I have a really good friend who’s told me more than once that we should all do at least one thing each day that we’re afraid of; and I don’t think for one minute that she means fear as in “I’m afraid of the dentist.” I think I know her well enough to know that she means we should be daring enough to irreversibly move the boundary lines we’ve drawn all around us. Well, I feel like I did just that a couple of days ago when I actually delivered the message on Sunday morning in a church that had invited me to be their guest speaker for Baptist Women’s Day.
My expectation was indeed nervousness, even though public speaking is not new to me. I expected to be nervous because there was something very new about the type of public speaking I was doing–I was speaking from a church pulpit. My name was even on the sign out in front of the church when I pulled into the driveway there Sunday morning, which shocked me even more than being asked to speak in the first place. But I knew, from the very moment I arrived Sunday, that I was in the middle of mind-blowing happenings that could only have been engineered by the divine hands of God himself–the trajectory of my life just does not and cannot make sense any other way.
Regarding the nervousness, I was very wrong. From the very moment I stepped up in front of the church, I felt nothing but absolute calm. And I felt a little like I imagine Eric Liddell told his sister he felt when he ran. Liddell is one of my husband’s and my heroes; he was a missionary to China, he was an Olympian, and his life was highlighted in the Academy Award-winning movie “Chariots of Fire.” When Eric’s sister (who seemed to think his running was foolish, relative to missionary work that is) asked him why he ran, he told her it was because when he ran he felt God’s pleasure. That’s how I felt Sunday.
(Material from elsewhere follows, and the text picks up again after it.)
DFT results

formula, space group, method, total bandwidth of hyperbolic dispersion [cm-1], wavenumber of the softest optical phonon [cm-1]
BiNbO₄, No. 9, r2SCAN+D3, 590, 69
alpha-B₃BiO₆, No. 5, r2SCAN+D3, 608, 135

I don’t know the particulars of what God has in store for me, for any of us really; all I do know is that he has promised good stuff, most amazing things, to those who love him; and I believe his promises are certain. And I saw Sunday, at a church who now has a very special “forever” place in my heart, that one of those good, amazing things is a “sweet spot occasion,” a moment in time (as we define it) when we find ourselves exactly where and doing exactly what we feel that God means for us to do down here.
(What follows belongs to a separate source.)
At the r²SCAN+rVV10 level, a-Si0.65Ge0.35O2 (remark: a learned potential made the glass) shows a harmonic specific heat at 100 K of 0.240 J/g·K, a harmonic specific heat at 150 K of 0.363 J/g·K, a harmonic specific heat at 200 K of 0.465 J/g·K, a harmonic specific heat at 250 K of 0.549 J/g·K, a harmonic specific heat at 300 K of 0.619 J/g·K and a harmonic specific heat at 400 K of 0.725 J/g·K.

Now, I am grateful beyond words to the men and women of White Level Baptist Church for inviting me to be one of their own Sunday, for feeding me in body and soul, temporally and eternally. It really is special when God’s people unite. We so need to do it more. If we did, I feel confident that there would be many more “sweet spot occasions” for all of us, many more moments when we truly do feel God’s pleasure down here in the middle of a most trying world. “Our Father in heaven, hallowed me your name. Your kingdom come, your will be done, on earth as it is in heaven” (Matthew 6:9-10); as Jesus tells us through his prayer, we don’t have to wait until we get to Heaven to feel the sweetness of it.